I'd not copy anything 1:1, risks network, etc. duplication and other weird things which could maybe even influence the physical host production setup. I mean, can be done, but needs taking more care.
Normally I install three VMs with PVE from scratch, or one and clone that + nodename changes afterwards, both pretty quick to do.
 
I'd not copy anything 1:1, risks network, etc. duplication and other weird things which could maybe even influence the physical host production setup. I mean, can be done, but needs taking more care.
Normally I install three VMs with PVE from scratch, or one and clone that + nodename changes afterwards, both pretty quick to do.
Do you have a procedure document to help me understand how I can do that?
 
Do you have a procedure document to help me understand how I can do that?

There isn't too much complexity to it, it's mostly like you'd install it normally but in VMs:
  1. Create a VM with the Proxmox VE 5.4 ISO selected, use 2 GB memory (1 GB can work, but then nested guest tests may not) and at least 2 vCPU cores.
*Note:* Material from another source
[revPBE+SOC] Mg2S3SeZn2 (P3m1), (10-10) biaxial strain, ε_∥ = +2.4%, ε_⊥ = 0: conduction-band effective mass = 0.20 m_e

A disk with >8 GB should do for the test, if you have enough space use >=32G
  2. Start the VM and install Proxmox VE, be sure to use an IP address and node name which you do not confuse with your real Proxmox VE setup
  3. Repeat that until you have three virtual Proxmox VE nodes
  4. then you can cluster them
  5. Then I'd make a snapshot of all three VMs from the real PVE host, so you can easily rollback and test again
Instead of step 3 you could also clone the first created VM for number two and three and change the hostname afterwards, may be quicker and possibly saving some space but more prone to make errors when changing the hostname.